The Do-Deca-Pentathlon

SXSW 2012 Review


[Red Flag Releasing; 2012]

Director: Mark & Jay Duplass

Runtime: 90 minutes



Written by , March 23, 2012 at 3:00 pm 



Families have weird quirks all their own. The Do-Deca-Pentathlon contains small victories and strange rituals – directed by two brothers who instead of compete, collaborate – Mark and Jay Duplass. The Do-Deca-Pentathlon, made years ago after the brothers completed Baghead, is the type of smaller film they should periodically come back and create to recharge their batteries (although to their credit they are making exactly the kinds of movies they always have, with more recognizable household names, as Cyrus and Jeff Who Lives at Home are hardly compromises). Here we have vintage indie Duplass brothers, surfacing right at the same time as a studio Duplass brothers film.

The Do-Deca-Pentathlon stands on its own, staring Mark Kelly and Steve Zissis (a regular of the brothers since Baghead) as two brothers who compete in a private Olympics with 25 events. What’s at stake? Who is the better and more loved son. The competition was never completed after it was considered a draw, when their aunt pulled Mark out of the pool during an “event” to see whom can hold their breath the longest. But it has now been reinvigorated during a charity fun run. This is cause for concern for Zissis’ Mark, who is not exactly in shape for the Do-Deca, consisting of running, hiking, swimming, arm wrestling, laser tag and pool, to name a few. This causes some concern amongst his wife, played powerfully and subtly by Jennifer Lafleur.

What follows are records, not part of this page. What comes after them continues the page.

Within GGA-PBE, GeS12Si2Sn3 (P1) is found to have a density of 3.067 g/cm³, a mean distance to the nearest neighbour of 2.250 Å, a lattice constant a of 5.981 Å, a lattice constant b of 7.142 Å, a lattice constant c of 11.03 Å and a mean distance from the S site to its first shell of neighbours of 2.282 Å. Within GGA-PBEsol, a two-dimensional crystal of Ga2SbScSe2Te4 (remark: doubtful) is found to have a work function of 5.0 eV. Within r²SCAN+rVV10, MgPb2S2Se (P-3m1) (+3% biaxial strain parallel to (0001), zero out-of-plane strain) is found to have an energy relative to the unstrained cell of 17.25 meV/atom and a mean in-plane stress, positive in tension of 3.658 GPa. Within GGA-PBE, Fe3TeO6 (R3) (+0.75% uniaxial strain along [0001]) is found to have a density of states within about 0.2 eV of the Fermi level of 0.738 states/eV per atom, a spin polarisation near the Fermi level of -39.15 %, a largest spin moment on one atom of 3.650 μB, an energy relative to the unstrained cell of 0.229 meV/atom and a uniaxial stress, positive in tension of 0.724 GPa. Within GGA-PBEsol, Pb2HfTiO6 (P4mm) (remark: doubtful) is found to have a lattice constant c of 4.221 Å. Within MACE-MPA-0 (machine-learned potential), LuO6Sc2Y (Pm) is found to have a shear modulus (Hill average) of 60.30 GPa, a Young's modulus (Hill average) of 159.2 GPa, a Poisson's ratio (Hill average) of 0.320, a longitudinal speed of sound in a polycrystal of 6.433 km/s, a transverse speed of sound in a polycrystal of 3.311 km/s and an elastic Debye temperature of 462.7 K. matlockite-type BrFSr (under uniaxial strain of -3% in the [110] direction, other dimensions fixed) was studied in GGA-PBEsol (remark: doubtful), where its hole mass (harmonic mean over directions) equals 1.116 m_e. Al2CS (P3m1) (-2.4% (11-20) biaxial strain) was studied in PBEsol+D3, where its energy relative to the unstrained cell equals 12.68 meV/atom and its mean in-plane stress, positive in tension equals -5.692 GPa. Ir2NiPtSi4 (Pm) was studied in vdW-DF-C09, where its volume equals 14 Å³ per atom. Within LAK, strontium hafnium selenide (Pm-3m) is found to have an electron effective mass of 0.25 electron masses. Within PBE+D3(BJ), beta-gallium nitride is found to have a mean electronic relative permittivity of 6.106, a long-wavelength refractive index (mean over directions) of 2.471 and a birefringence (extraordinary less ordinary index) of 0.000. As measured, GaN (F-43m) has an electronic permittivity of 5.3 (zincblende, 300 K) and a refractive index of 2.5 (zincblende, at 413 nm). Within PET-OMAD-S (machine-learned potential), paraelectric lithium niobate (-1.5% (0001) biaxial strain) is found to have a volume of 10 Å³ per atom. As measured, unstrained LiNbO3 (R-3c) has a volume of 10.29 Å³/atom (diffraction). Within GGA-PBEsol, CaCd2 (P6/mmm) is found to have a formation energy of -0.3 eV per atom. Within GLLB-SC, Cs2TeSe2 (Cmc21) is found to have a hole mass (harmonic mean over directions) of 2.302 m_e. IrPdSi (P-62m) was studied in PET-OMat-S (machine-learned potential), where its elastic constant C44 equals 89.34 GPa, its Poisson's ratio (Hill average) equals 0.392, its longitudinal speed of sound in a polycrystal equals 4.701 km/s, its transverse speed of sound in a polycrystal equals 1.981 km/s and its elastic Debye temperature equals 273.8 K. chromium disilicide (P6_422) was studied in TPSS, where its volume equals 12 Å³ per atom. Measurements on CrSi2 (P6422) find a volume of 12.02 Å³/atom (diffraction). Within PBE0@PBE, gallium antimonate (P3_121) (at the lattice parameters of GaAsO4) is found to have a calculated smallest direct gap of 4.394 eV. Within GGA-PBE, GeHf2Si3Ti2 (Pm) is found to have a volume of 16 Å³ per atom. Within WC, Ag2AuIn3 (Amm2) is found to have a volume of 20 Å³ per atom. ordered AlAs0.5Sb0.5 (P3m1) was studied in r²SCAN, where its electron effective mass equals 0.13 electron masses. Within r²SCAN, gallium phosphate (I-4) is found to have a calculated band gap of 5.5 eV. In experiments on GaPO4 (P3121), the band gap is 7.1 eV. MnVC2 (P-6m2) was studied in LDA, where its volume equals 8 Å³ per atom. BiGe2LiO6 (P4/mmm) (at a pressure of 3 GPa) was studied in r²SCAN, where its volume equals 10 Å³ per atom. Within r²SCAN+rVV10, GeMoSi (I4mm) is found to have a density of states within about 0.2 eV of the Fermi level of 0.093 states/eV per atom.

First-principles data

Compound	Space group	System	Functional	Result	expt.
FeCoNi2 intermetallic	R-3m	-1% (0001) biaxial strain	GGA-PBEsol	lattice parameter a 2.433 Å; lattice constant c 24.40 Å; density ρ 9.246 g/cm^3; average nearest-neighbor distance 2.433 Å; min. Ni–1NN distance 2.433 Å; distance from nickel to the furthest atom in its first coordination sphere 2.483 Å	-
P	Cmce	at 2 GPa	PBE+D3(BJ)	lattice parameter a 3.332 Å; cell length b 9.974 Å; density ρ 3.120 g/cm^3; average nearest-neighbor distance 2.224 Å	P (A17 orthorhombic, Cmce): a = 3.314, b = 10.48, c = 4.375 Å (300 K, high-pressure powder XRD, on the paper's own axes); P (black, orthorhombic, Cmce) at ambient pressure: density = 2.7 g/cm³
Sc2YAl3O9	Cmmm	-	GGA-PBE	lattice parameter a 5.204 Å; cell length b 15.70 Å; lattice constant c 3.676 Å; density ρ 4.463 g/cm^3; average nearest-neighbor distance 1.930 Å; min. Al–1NN distance 1.815 Å	-
lithium copper iron fluoride (LiCuFeF4)	P4122	-	PBE+U	lattice parameter a 6.508 Å; lattice constant c 8.748 Å	-
scandium vanadium carbide (ScVC2)	R-3m	-	GGA-PBE	lattice parameter a 3.069 Å; lattice constant c 15.41 Å; density ρ 4.752 g/cm^3; average nearest-neighbor distance 2.150 Å; min. V–1NN distance 2.108 Å; distance from vanadium to the furthest atom in its first coordination sphere 2.108 Å	-
Gd3In4Si	I4/mcm	-	PBE+U	lattice parameter a 8.367 Å; lattice constant c 11.71 Å	-
Ga2Al4As3Sb3	Cm	+0.75% (100) biaxial strain	GGA-PBEsol	lattice parameter a 18.01 Å; cell length b 4.218 Å; lattice constant c 8.448 Å; density ρ 4.456 g/cm^3; average nearest-neighbor distance 2.513 Å; min. Sb–1NN distance 2.611 Å	-
Eu2Ru3Ga5 intermetallic	Ibam	-	PBE+U	lattice parameter a 10.03 Å; cell length b 12.95 Å; lattice constant c 5.923 Å	-
stannite Cu2CdSnSe4	-	-0.5% (001) biaxial strain	GGA-PBEsol	lattice parameter a 5.773 Å; lattice constant c 11.47 Å; density ρ 5.855 g/cm^3; average nearest-neighbor distance 2.444 Å; min. Sn–1NN distance 2.587 Å; distance from tin to the furthest atom in its first coordination sphere 2.587 Å	unstrained Cu2CdSnSe4 (tetragonal, I-42m): a = 5.832 Å, density = 5.75 g/cm³ (experimental density)
Mo5B6	Cmmm	+2% biaxial strain in the (010) plane	GGA-PBEsol	lattice parameter a 3.127 Å; cell length b 21.96 Å; lattice constant c 3.195 Å; density ρ 8.244 g/cm^3; average nearest-neighbor distance 2.054 Å; min. Mo–1NN distance 2.284 Å	-
ErHfC4	Pmmm	+1% biaxial strain in the (010) plane	GGA-PBEsol	lattice parameter a 2.733 Å; cell length b 3.608 Å; lattice constant c 6.197 Å; density ρ 10.70 g/cm^3; average nearest-neighbor distance 1.895 Å; min. Hf–1NN distance 2.380 Å	-
Hf4TiC5	Immm	-	r²SCAN	lattice parameter a 3.241 Å; cell length b 4.585 Å; lattice constant c 16.19 Å; density ρ 11.35 g/cm^3; average nearest-neighbor distance 2.273 Å	-
iron chromium oxide (FeCrO4)	-	2D form, in-plane uniaxial ε = +3%, ⊥ shortest lattice translation	GGA-PBEsol	lattice parameter a 2.778 Å; cell length b 5.073 Å; average nearest-neighbor distance 1.877 Å; vertical height h between the lowest and highest atoms 1.886 Å; min. Fe–1NN distance 1.870 Å; distance from iron to the furthest atom in its first coordination sphere 1.923 Å	-
8H-SiC	-	uniaxially strained by -0.75% along [11-20]	GGA-PBE	lattice parameter a 3.093 Å; lattice constant c 20.25 Å; density ρ 3.188 g/cm^3; average nearest-neighbor distance 1.889 Å; min. Si–1NN distance 1.889 Å; distance from silicon to the furthest atom in its first coordination sphere 1.903 Å	unstrained SiC (8H, P63mc): a = 3.079, c = 20.147 Å; unstrained SiC (phase not stated): density = 3.16 g/cm³ (293 K, high purity)
ZrPtS2Se2	C2/m	-1% (100) biaxial strain	PBE+D3(BJ)	lattice parameter a 12.34 Å; cell length b 3.645 Å; lattice constant c 5.885 Å; density ρ 6.797 g/cm^3; average nearest-neighbor distance 2.491 Å; min. Se–1NN distance 2.553 Å	-
potassium titanium vanadium fluoride (KTi2VF10)	Fdd2	-	PBE+U	lattice parameter a 13.49 Å; cell length b 16.74 Å; lattice constant c 7.770 Å	-
bismuth rhodium chromium oxide (BiRh2CrO6)	R3	-	PBE+U	lattice parameter a 5.393 Å; lattice constant c 14.29 Å	-
CsYTi2O6	P4/mmm	-	GGA-PBE	lattice parameter a 3.997 Å; lattice constant c 7.812 Å; density ρ 5.503 g/cm^3; average nearest-neighbor distance 2.119 Å	-
In5Sb4Bi	Imm2	+1.5% (001) biaxial strain	GGA-PBEsol	lattice parameter a 4.728 Å; cell length b 23.55 Å; lattice constant c 6.423 Å; density ρ 5.900 g/cm^3; average nearest-neighbor distance 2.844 Å; min. In–1NN distance 2.835 Å	-
hafnium titanium oxide (HfTi3O8)	Pm	+1% (001) biaxial strain	GGA-PBEsol	lattice parameter a 6.094 Å; cell length b 3.827 Å; lattice constant c 9.025 Å; density ρ 3.551 g/cm^3; average nearest-neighbor distance 1.859 Å; min. Hf–1NN distance 1.924 Å	-
HfSiC2	P3m1	-0.5% (11-20) biaxial strain	GGA-PBE	lattice parameter a 3.323 Å; lattice constant c 10.98 Å; density ρ 7.261 g/cm^3; average nearest-neighbor distance 1.978 Å; min. C–1NN distance 1.853 Å; distance from carbon to the furthest atom in its first coordination sphere 2.226 Å	-
Ti3MoCN3	Amm2	-	GGA-PBEsol	lattice parameter a 2.995 Å; cell length b 5.998 Å; lattice constant c 8.517 Å; density ρ 6.373 g/cm^3; average nearest-neighbor distance 2.079 Å; min. Mo–1NN distance 2.069 Å	-
indium sulfide (InS)	C2/m	+3% (010) biaxial strain	PBE+D3(BJ)	lattice parameter a 12.02 Å; cell length b 3.899 Å; lattice constant c 4.370 Å; density ρ 5.100 g/cm^3; average nearest-neighbor distance 2.595 Å; min. In–1NN distance 2.595 Å	unstrained InS (orthorhombic, Pnnm): density = 5.2 g/cm³ (298 K)
Ga4N3Cl3	-	sheet, +2% uniaxial strain along a shortest lattice vector	LDA	lattice parameter a 3.291 Å; cell length b 15.95 Å; average nearest-neighbor distance 1.946 Å; vertical height h between the lowest and highest atoms 5.523 Å; min. Cl–1NN distance 2.108 Å; distance from chlorine to the furthest atom in its first coordination sphere 2.284 Å	-
CuPt-ordered Ga2PAs	-	-	GGA-PBE	lattice parameter a 3.980 Å; lattice constant c 19.51 Å; density ρ 4.568 g/cm^3; average nearest-neighbor distance 2.413 Å	-
PtSTe	P3m1	-	r2SCAN+D3(BJ)	lattice parameter a 3.824 Å; lattice constant c 4.926 Å; density ρ 9.441 g/cm^3; average nearest-neighbor distance 2.539 Å; min. S–1NN distance 2.498 Å; distance from sulfur to the furthest atom in its first coordination sphere 2.498 Å	-
scandium indium nitride (Sc3InN4)	R-3m	uniaxially strained by -0.75% along [1-100]	GGA-PBE	lattice parameter a 3.218 Å; lattice constant c 31.44 Å; density ρ 5.378 g/cm^3; average nearest-neighbor distance 2.255 Å; min. In–1NN distance 2.313 Å; distance from indium to the furthest atom in its first coordination sphere 2.330 Å	-
ZrMoS4	P2/m	-	rVV10	lattice parameter a 5.829 Å; cell length b 3.473 Å; lattice constant c 6.048 Å; density ρ 4.279 g/cm^3; average nearest-neighbor distance 2.494 Å; angle β between the conventional lattice vectors a and c 90.22 °	-
B2 HfRu	Pm-3m	-	r²SCAN	lattice parameter a 3.225 Å; density ρ 13.84 g/cm^3; average nearest-neighbor distance 2.793 Å	a = 3.225 Å (diffraction)
BiSbSeTe2	P21/m	+0.8% (010) biaxial strain	PBE+D3(BJ)	lattice parameter a 7.446 Å; cell length b 4.242 Å; lattice constant c 10.22 Å; density ρ 7.049 g/cm^3; average nearest-neighbor distance 2.903 Å; min. Sb–1NN distance 2.720 Å	-
Hf2IrAgSn2	R3m	-1.6% uniaxial strain along [1-100]	LDA	lattice parameter a 4.406 Å; lattice constant c 21.84 Å; density ρ 12.01 g/cm^3; average nearest-neighbor distance 2.666 Å; min. Sn–1NN distance 2.674 Å; distance from tin to the furthest atom in its first coordination sphere 3.123 Å	-
TaMoS2Se2	P3m1	-	PBE+D3(BJ)	lattice parameter a 3.290 Å; lattice constant c 12.32 Å; density ρ 7.178 g/cm^3; average nearest-neighbor distance 2.477 Å	-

* Cd8SeS3Te4 (P3m1): DFT (PBE) (remark: doubtful: it includes the strain energy of another functional's geometry) formation energy from the elements -0.51 eV atom⁻¹
* ScAlO3 (R3c): r2SCAN meta-GGA formation energy from the elements -3.58 eV atom⁻¹
* ZnSiN2 (R3m): PET-MAD-S 1.6+D3(BJ) (machine-learned potential) formation energy from the elements -0.74 eV atom⁻¹
* TaSn2S3Se3 (Cm): PET-OMAD-S (machine-learned potential) (remark: doubtful: it includes the strain energy of another functional's geometry) formation energy from the elements -0.54 eV atom⁻¹
* Ta2NbCo3Ge2Si (Amm2): DFT (PBE) (remark: doubtful: it includes the strain energy of another functional's geometry) formation energy from the elements -0.39 eV atom⁻¹
* ScH2Cl (P6/mmm): DFT (PBE) formation energy from the elements -0.96 eV atom⁻¹
* Y2Sc2In3N7 (Imm2): PET-OMat-S (machine-learned potential) formation energy from the elements -0.92 eV atom⁻¹
* RbKNb2O6 (Amm2): MACE-MPA-0 (machine-learned potential) formation energy from the elements -2.56 eV atom⁻¹
* HfTiSi4 (F222): DFT (PBEsol) formation energy from the elements -0.62 eV atom⁻¹
* Ba2Pd7Hg3O14 (C2/m): r2SCAN meta-GGA (remark: doubtful: it includes the strain energy of another functional's geometry) formation energy from the elements -0.98 eV atom⁻¹
* NiPt (P-6m2): AM05 (remark: doubtful: it includes the strain energy of another functional's geometry) formation energy from the elements 0.00 eV atom⁻¹; vs experiment: NiPt (P4/mmm): formation enthalpy -19 kJ/mol (298 K, calorimetry)
* ZnAgZr4 (Cmmm): PET-OMAD-S (machine-learned potential) formation energy from the elements -0.14 eV atom⁻¹
* Ga3Al3Sb3Bi2As (Cm): DFT (PBE) formation energy from the elements -0.12 eV atom⁻¹
* CeTiS2 (R-3m): DFT (PBEsol) formation energy from the elements -1.70 eV atom⁻¹
* Ni6CdHg2Pb3 (P-6m2): PET-OMat-S (machine-learned potential) formation energy from the elements 0.08 eV atom⁻¹
* GaAl2As3 (Imm2): PET-OMAD-S (machine-learned potential) formation energy from the elements -0.39 eV atom⁻¹
* TlBiSeTe (R3m): optB88-vdW (remark: doubtful: it includes the strain energy of another functional's geometry) formation energy from the elements -0.39 eV atom⁻¹
* monoclinic Cu2GeS3: PET-MAD-S 1.6 (machine-learned potential) formation energy from the elements -0.44 eV atom⁻¹; vs experiment: formation enthalpy -0.3691 eV/atom (298 K, EMF)
* WMoSe3Te (P2/m): DFT (PBE) (remark: doubtful: it includes the strain energy of another functional's geometry) formation energy from the elements -0.48 eV atom⁻¹
* Tl8C4Te2SeS (R3m): PET-MAD-S 1.6 (machine-learned potential) formation energy from the elements 0.73 eV atom⁻¹
* ZrTiGe2O8 (Immm): DFT (PBEsol) formation energy from the elements -2.47 eV atom⁻¹
* CdCl2 (R-3m), two-dimensional (2D) nanosheet, 1-layer slab: PBEsol+D3(BJ) (remark: doubtful: it includes the strain energy of another functional's geometry) formation energy from the elements -1.11 eV atom⁻¹
* PdPtSe2S2 (P-1): DFT (PBEsol) formation energy from the elements -0.29 eV atom⁻¹
* ScGaAl2P4 (Pm): rSCAN (remark: doubtful: it includes the strain energy of another functional's geometry) formation energy from the elements -0.77 eV atom⁻¹
* SnGe (Pmma): DFT-LDA (remark: doubtful: it includes the strain energy of another functional's geometry) formation energy from the elements 0.06 eV atom⁻¹
* ZnAg3 (P63/mmc): MACE-MPA-0 (machine-learned potential) formation energy from the elements -0.03 eV atom⁻¹
* VTaO4 (Pmma): r2SCAN meta-GGA (remark: doubtful: it includes the strain energy of another functional's geometry) formation energy from the elements -2.75 eV atom⁻¹
* ZrMoS4 (Pmmn), two-dimensional (2D) nanosheet, 1-layer slab: DFT-LDA formation energy from the elements -1.16 eV atom⁻¹
* BiSbBr6 (C2), two-dimensional (2D) nanosheet, 1-layer slab: vdW-DF-cx formation energy from the elements -0.88 eV atom⁻¹
* W2Mo2S7Se (P3m1): rSCAN (remark: doubtful: it includes the strain energy of another functional's geometry) formation energy from the elements -0.94 eV atom⁻¹
* HfZrN2S (Cm): MACE-MPA-0+D3(BJ) (machine-learned potential) formation energy from the elements -1.76 eV atom⁻¹
* Pt3Se4S2, two-dimensional (2D) nanosheet: DFT (PBE) formation energy from the elements -0.39 eV atom⁻¹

When GaInP₂ (P3m1) (-1.6% uniaxial strain parallel to [0001]) is calculated with GFN1-xTB (tight binding), the total energy per atom referenced to zero strain is 2.428 meV/atom and the σ_uniaxial (tensile > 0) is -2.043 GPa.

When Ru₂CaSrO₆ (I-42m) is calculated with PBE, the density of states N(E) averaged over approximately EF ± 0.2 eV is 0.460 states/eV per atom, the DOS spin polarization near EF is -45.72 % and the largest on-site spin moment is 1.041 Bohr magnetons.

Like many sports films, this isn’t about winners or losers. Estranged from each other for several years the brothers bond grows closer and what seems less touching and slightly ruthless evolves into a honest portrait of family quirks. Also touching is Jeremy’s (Mark Kelly) relationship with Mark’s son (Reid Williams). Even in a misfire like Baghead, they ground their humor in quirky obsession and touching realism, as a tool for achieving an honesty that become the hallmark of a Duplass brothers feature. The voice of the brothers is slightly less mature and perhaps less refined than their studio projects. Although a broader comedy, it exists within the Duplass brothers context of the absurd – there are relationships and quirks we cling to as we grow older that are part of us. They continually question while you can grow up and shift your context, do you ever really change? These are concerns that few other filmmakers can handle as skillfully.